According to Mall, there are currently 12 South Asian candidates in B.C. running in this federal election – four for the NDP, three for the Conservative party and five for the Liberal Party.
“South Asians participate in politics, in their home country and in Canada,” says Mall.
In the South Asian community in Canada, the electoral process is diverse in terms of votes. The community is divided based on origin and religion. Some South Asians vote for politicians of South Asian descent because they feel comfortable discussing issues such as immigration with a politician of the same background, but not all of them vote for South Asian politicians.
“The people really look at the candidate’s qualifications,” says Mall.
Mall notes that while in the past the South Asian community tended to favour particular parties at the federal and provincial levels, those leanings are no longer so clear-cut.
“It used to be that the Liberals are their federal party and the NDP their provincial party in BC. But over time, that has changed. Now, no party can take the South Asian community for granted,” says Mall.
Chinese Canadian candidates
In this upcoming election, Jenny Kwan (NDP), Olivia Chow (NDP) and Alice Wong (Conservative) are the major candidates of Chinese descent running at the federal level.
“All three are very strong with support from the middle class, working class as well as the Chinese community,” says Guo Ding, producer of Omni TV.
Ding suggests that the level of political engagement in the community as a whole may be lower than among other visible minorities.
“Also, the voting rate in the community is low compared to other ethnic groups,” he says.
Ding explains that Chinese people focus more on family life and are not interested in politics, but this is changing.

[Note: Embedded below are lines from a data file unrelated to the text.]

amorphous InGaZnO4 (cooled at 3 K/ps), Zn atom (neighbours O at 1.94, 1.97, 2.02 and 2.06 Å; H at 1.81 Å; nearest metal Ga at 2.85 Å; 1.81 Å from the defect) at interstitial H (charge 0; as H on metal; nearest metals Zn at 1.8 Å, Zn at 1.9 Å, Ga at 2.5 Å, Zn at 2.8 Å and Ga at 3.2 Å) by LAK on r²SCAN geometries (remark: a learned potential made the glass; the structure isn't a minimum in HSE06; the isotropic part lacks core polarization; this form is never the stable one in HSE06) -> contact hyperfine coupling to the Zn-67 nucleus -65.4 MHz, principal ⁶⁷Zn HFCC (smallest in magnitude) -50.5 MHz, principal value of A(⁶⁷Zn) with the second-largest magnitude -62.1 MHz, ⁶⁷Zn hyperfine coupling Azz (largest-magnitude principal value) -83.4 MHz
amorphous Si3N4 with 4.3 NH2 and 4.3 NH per nm², carrying the product of Mo(C6H6)2 → Mo(C6H6)* + C6H6, reaction Mo(C6H6)* + H2 → MoH(C6H6)* + H* (with that H on an atom that held the fragment, with further changes of bonds), 1.16 nm² cell, gas at 10 Pa by transition-state theory on HSE06-D3(BJ)//r²SCAN+rVV10 (remark: not checked against measurements; a lower path may exist; its edge-sharing tetrahedra may be unusually reactive; one patch of a glass that a learned potential made; other bonds change too; the precursor's own reaction is doubtful; the slab has a lower form) -> log10 kr (reverse reaction, kr in s⁻¹) at 250 °C 1.5
alpha-quartz silica (space group P3_221), V_Si-H_i associate, charge -3, atom: O with 1 Si at 1.54 Å, 1.7 Å from the defect by r²SCAN ΔSCF (remark: such values missed their lab check; an unsure alignment) -> O 1s core-level binding energy shift from the defect-free crystal -5.90 eV, O 1s initial-state CLS vs. defect-free bulk -5.32 eV
hydroxylated monoclinic HfO2(-111), with 2.3 terminal OH and 2.3 bridging OH per nm², then modified (OH replaced by Cl: 3.1 per nm²), recoil ejection of Cl from the surface, kick along the outward normal to the Cl atom, which has 2 Cl-Hf bonds to the surface and lies 0.28 Å below the highest atom, 1.31 nm² cell at 0 K by r²SCAN molecular dynamics (remark: not checked against measurements; the fragment may still share charge with the slab where its flight was stopped) -> minimum recoil energy for ejection 6.55 eV, threshold recoil energy normalized to the frozen-atom removal energy 1.15
IrAl (space group Pm-3m), randomly placed interstitial N atoms, 2.8 per 100 lattice sites, begun on the site that a DFT search chose, atoms at rest, averaged over directions by LDA + Kubo-Greenwood on PBEsol geometries (remark: not checked against measurements; over 15% unsure, as the sampled cells differ; the extrapolation to zero broadening is over 20% unsure; spin-orbit coupling, which is left out, would probably raise it; the interstitials may not be on their most stable site; another site could change it twofold or more; many interstitials left their starting site) -> residual (zero-temperature) resistivity 59.7 uOhm cm, residual resistivity per unit defect concentration 21 μΩ cm per % of sites
stack of HfO2/SiO2 on Si0.75Ge0.25(001) strained to Si, interface 2, the first interface of SiO2 with HfO2 by HISS (remark: one small model of the interface; the alloy is an ordered stand-in; the same calculation in HSE06 missed its lab check) -> valence band maximum of amorphous SiO2 relative to that of amorphous HfO2 -0.39 eV, electron barrier height from the amorphous SiO2 CBM to the amorphous HfO2 CBM -1.79 eV
otherwise H-covered Si(110), reaction Si2H6(g) → Si2H5* + H* (dissociative adsorption) at two bonded surface atoms (bare Si and bare Si), 1.25 nm² cell by HSE06-D3(BJ)//r²SCAN+rVV10 (remark: not checked against measurements) -> precursor-state adsorption energy before reaction (negative = bound) -0.65 eV, energy of the product relative to the separated reactants -2.57 eV
Ru(dmbd)(CO)3 adsorbed on Ru(0001) precovered with 1.3 dmbd per nm², 1.59 nm² cell, dmbd: 2,3-dimethylbutadiene by r²SCAN+rVV10//rev-vdW-DF2 (remark: the same calculation in rev-vdW-DF2 missed its lab check on clean surfaces; a ligand is bound by another atom than usual) -> ΔE_ads (negative for stable adsorption) -4.31 eV
Σ75 (7-51)[11-2] symmetric tilt grain boundary in rock-salt TiN by DFT (PBEsol) (remark: not checked against measurements) -> W_sep (work of separation) 3.29 J/m2
initially bare amorphous Al2O3 surface at an adsorbed HF coverage of 0.9 nm⁻², 1.11 nm² cell by r²SCAN+rVV10 (remark: a rebuilt layer, which a real surface needn't reach; one patch of a glass that a learned potential made) -> avg. Bader partial charge, added H on 1 O 0.62 e, mean H-O bond length for added hydrogen bonded to 1 O 0.959 Å
non-crystalline Ga2O3, O atom (bonded to 3 Ga; 2.38 Å from the defect) at interstitial H (charge -1; as a hydroxyl; nearest metals Ga at 2.4 Å, Ga at 2.4 Å, Ga at 2.8 Å, Ga at 3.0 Å and Ga at 3.3 Å) by HSE06 on r²SCAN geometries (remark: such values missed their lab check; a learned potential made the glass; metals trap two of the electrons, and in HSE06 such forms are almost never as stable as charge +1; includes a lasting rearrangement of the glass) -> NQCC C_Q for ¹⁷O 5.69 MHz
reaction Al(iPr-amd)I* → Al(iPr-amd)* + I* on Al-terminated θ-CuAl2(001), iPr-amd: N,N'-diisopropylacetamidinate by r²SCAN+rVV10//rev-vdW-DF2 (remark: this method puts whole depositions too far uphill) -> surface reaction energy ΔE, each adsorbate in its own cell -0.06 eV
slab of Al0.25Ga0.75N with Si3N4-covered polar faces, Si atom (bonded to 3 N at 1.73 to 1.76 Å and 1 Si at 2.62 Å; 1.6 Å from the defect's centre; 4.0 Å into the amorphous Si3N4 from the interface at the metal face (0001) of Al0.25Ga0.75N) at an N vacancy (charge +1; 3.4 Å into the amorphous Si3N4 from the interface at the metal face (0001) of Al0.25Ga0.75N) in a stack by HSE06 hybrid DFT (remark: one small model of the interface) -> IAO partial charge on Si in the ground state 1.11 e
aqueous conversion of [Co(NH3)6]²⁺ (octahedral, quartet) to [Co(NH3)6]²⁺ (octahedral, doublet) by r²SCAN-D4/SMD//B3LYP-D4 with no outer waters (remark: not checked against measurements) -> standard Gibbs energy change at 25 °C 22.2 kJ/mol
the aqueous cleavage of the Si-N bond of SiH2(NH2)-NHSiH3 (a cluster model of hydrogen-rich nitride or polysilazane) by HF, 3 further explicit waters, etchant at 1 mol/L, an alternative to the lowest path found, associative path by r²SCAN-D4/SMD//B3LYP-D4 (remark: this method missed its lab check; ωB97M-V's Si-N barriers are far below those from measured etch rates) -> free energy of activation ΔG_act (25 °C, max. rise from reactants or any prior minimum) 73.2 kJ/mol
V_O defect in a stack of a-SiO2 sandwiched between TiN(001) electrodes, with added O at an areal density of 1.7 nm⁻², 3.8 Å from the electrode's outer plane at interface 2, in the amorphous SiO2, at a site bonded to 2 Si, 8.6×10¹³ per cm² by HSE06 hybrid DFT (remark: one site in one model; only its sign was checked against measurements) -> electron injection barrier shift (positive = EWF increase) -0.09 eV
zirconium nitride (space group Fm-3m), Cl diffusing interstitially, at rest Cl takes a site of N and pushes that atom out, at the highest saddle for diffusion in three dimensions, Cl next to 4 Zr and 4 N, host N displaced off the lattice sites by r2SCAN meta-GGA -> net Bader charge of chlorine -0.82 e, QTAIM atomic basin volume of Cl 14.1 Å^3
gas-phase dissociative electron attachment e⁻ + SiEtF2 → SiF2⁻ + C2H5 by PBE0-D3(BJ)//ωB97X-D3(BJ) (remark: not checked against measurements) -> Eth (thermochemical, 0 K) 1.29 eV
non-crystalline In-Ga oxide of metal composition In:Ga = 3:1, O atom (neighbours In at 2.08 Å (which has 4 O), In at 2.09 Å (4 O), In at 2.18 Å (6 O); 2.89 Å from the defect) at an O vacancy holding one H (charge 0; as H on metal; the missing O was bonded to 2 In and 1 Ga; nearest metals In at 2.0 Å, In at 2.1 Å, In at 3.4 Å, In at 3.5 Å and In at 3.7 Å) by r2SCAN meta-GGA (remark: a learned potential made the glass; this form is never the stable one in HSE06) -> s-channel spin population in the atom's projector augmented-wave sphere 0.011 electrons, p-orbital spin population in the atom's PAW sphere 0.130 electrons
isolated system of one neutral scandium atom and one neutral gallium atom, lowest electronic state found, relative to the separate atoms by scalar-relativistic ωB97M-V (remark: not checked against measurements) -> E_int at R = 0.5 Å 1166.5 eV, E_int at R = 0.6 Å 623.1 eV, E_int at R = 0.7 Å 363.7 eV, E_int at R = 0.8 Å 227.7 eV, E_int at R = 0.9 Å 148.2 eV, E_int at R = 1 Å 97.67 eV
Cu (space group Fm-3m), In on Cu's site at the 1/2⟨110⟩ edge dislocation, Burgers vector 1/2⟨110⟩, line along ⟨112⟩, glide plane (111), one defect per 8.7 Å of line by r²SCAN on PBEsol geometries (remark: this method missed its lab check) -> binding energy to the dislocation (positive = attractive) 0.44 eV
hydrogenated amorphous silicon carbonitride (a-SiCN:H, 21 at.% H, Si46N32C26H28 cell), one triplet O2 molecule, at one cell's bottleneck, in a ring of 9 Si, 4 C and 5 N atoms, centred 1.37 Å from the nearest atom of the undisturbed glass, closest contact O to H 1.74 Å, at the transition state by r²SCAN+rVV10 (remark: the glass is a bond-switching model; the search can miss sites where the gas takes an electron or reacts; for the intact gas, which may also react with the glass; another electronic state may be lower) -> molecular Bader charge -0.19 e, proportion of the isolated molecule's spin that remains localised on it 0.89, intramolecular bond distance 1.238 Å, maximum displacement magnitude among the glass matrix atoms 0.90 Å, glass strain energy 0.70 eV
substitution step from [B(OH)3] + H2O2 to [B(HO2)(OH)2] + H2O in water, ligand, in any protonation state: peroxide by ωB97M-V/C-PCM//B3LYP-D4 with no outer waters (remark: not checked against measurements, and ωB97M-V/SMD's mean absolute error on binding constants is 8.1 log units) -> log K at 25 °C -2.3
Ir(111) surface with a 1/4 ML (2×2) oxygen overlayer in fcc hollow sites, C atom (bonded to H, 2 C and Zr; one of 5 alike) of intact adsorbed ZrCp(NMe2)3, coverage 0.98 per nm² by RPBE ΔSCF on r²SCAN+rVV10 geometries (remark: not checked against measurements) -> core-level C 1s binding-energy shift (relative to C bonded to H, 2 C and Zr in gaseous ZrCp(NMe2)3, after adding the adsorbate-free surface's work function) 0.19 eV
amorphous In-Ga-Zn oxide (In:Ga:Zn = 4:1:1), O atom (neighbours In at 2.05 Å (which has 5 O), In at 2.07 Å (5 O), In at 2.14 Å (4 O); 2.44 Å from the defect) at an O vacancy (charge 0; the missing O was bonded to 4 In; nearest metals In at 1.6 Å, In at 2.0 Å, In at 2.2 Å, In at 2.6 Å and Ga at 3.7 Å) by r²SCAN with half a core hole (remark: such values missed their lab check; a learned potential made the glass; it may ionize in a larger cell) -> O K-edge absorption onset shift relative to the same atom without the defect -0.34 eV, change in oxygen K-edge X-ray absorption centroid energy from that of the same atom without the defect -0.34 eV
Co(CH2CHCH)_ads on cobalt (0001) by optB88-vdW//rev-vdW-DF2 (remark: the same calculation in rev-vdW-DF2 missed its lab check) -> formation energy w.r.t. Co(s) + CH4(g) + H2(g) 3.62 eV
the reaction AlCpCl2* → AlCpCl* + Cl* on Al/Co-terminated CoAl(110) by r²SCAN+rVV10//rev-vdW-DF2 (remark: this method puts whole depositions too far uphill; the slab's lower magnetic state isn't used) -> surface reaction energy ΔE, each adsorbate in its own cell -0.20 eV
gas-phase dissociative electron attachment e⁻ + PhCF3 → Ph + CF3⁻, parent molecule: trifluoromethylbenzene by B2GP-PLYP-D3(BJ)//ωB97X-D3(BJ) (remark: not checked against measurements) -> Eth (thermochemical, 0 K) 3.02 eV
SiH3SiH2 adsorbed on Si-terminated Mo5Si3(110) by RPBE//rev-vdW-DF2 (remark: the same calculation in rev-vdW-DF2 missed its lab check) -> E_f (vs. SiH4(g), H2(g)) -0.67 eV
the gas-phase dissociative ionization e⁻ + ZnEt → Zn⁺ + C2H5 + 2 e⁻ by CCSD(T)//ωB97X-D3(BJ) (remark: not checked against measurements) -> Eth (thermochemical, 0 K) 9.89 eV
Si–N bond-breaking reaction between HF2⁻ and a cluster mimicking silicon nitride (Si(NH2)3-NHSiH3) under aqueous conditions, 3 further explicit waters, etchant at 1 mol/L, associative path by LC-ωPBE-D3(BJ)/SMD//B3LYP-D4 (remark: this method missed its lab check; probably overstates the barrier, as another protonated group would leave first; ωB97M-V's Si-N barriers are far below those from measured etch rates) -> free energy of activation ΔG_act (25 °C, max. rise from reactants or any prior minimum) 59.6 kJ/mol, log10(k_Eyring/s⁻¹) per bond at 25 °C with 1 mol/L etchant 2.4
zinc-blende BP (space group F-43m), H on P's site, neutral, H relaxed off the site, 1e20 defects/cm³, 300 K, relaxation-time approximation by HSE06 (partly with r²SCAN force constants) + T-matrix and Boltzmann transport (remark: the same calculation in r2SCAN missed its lab check; from a small supercell, whose images affect the defect strongly) -> frequency below which phonons contribute 50% of κL 2.9 THz, mean free path below which phonons carry 50% of the heat 800 nm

“Compared with their economic status in Canada, their political position does not match. Chinese people understand that their voices need to be heard and that they need to participate and contribute,” he says.
In the community, the support for the contending parties varies.
“The older generation tends to vote for the Conservatives, and the younger generation – the students, vote for the Green Party or the NDP,” Ding says.
Many Chinese Canadians are in favour of the Conservative Party because of the party’s family and traditional values, drug policy and law enforcement, says Ding.
The Liberals also get support for their history of immigration policies. Fewer Chinese Canadians vote for the NDP with an exception of the second or third generation.
“Mainstream Chinese Canadians think that the NDP is not strong on economy, but they support the NDP’s stance on human rights and environment policies,” Ding explains.
According to the 2006 census, only seven Aboriginal MPs represent the almost 1.2 million Aboriginals in Canada. These seven MPs occupy 2.3 per cent of the seats in the House of Commons, while Aboriginals represent 3.8 per cent of the population.
They follow in the footsteps of Frank Arthur Calder. Born in Nass Harbour, B.C., Calder was the first Status Indian to be elected to a legislative assembly in Canada and was also a champion for Aboriginal rights.
A story of the Nisga’a people tells that Calder was destined to move a mountain.
When Calder was a small child, Chief Nagwa’un declared that he would learn the ways of the non-Aboriginal people and be able to move the mountain – an obstacle representing the issue of land claims.
His court case “Calder vs. Attorney General of British Columbia” established that Aboriginal title exists in Canada and was the basis for the Nisga’a Treaty.
He was named Chief of Chiefs, an unprecedented tribute by all four Nisga’a clans. He had moved a mountain that was immovable for decades.
Perry Bellegarde, the chief of Assembly of First Nations (AFN), encourages First Nations to vote.
“Our people that don’t vote are not helping to get these people that make decisions elected,” he said to CBC News on Sept. 2.
He further explained that if First Nations do not vote, the running candidates will not be concerned about their issues.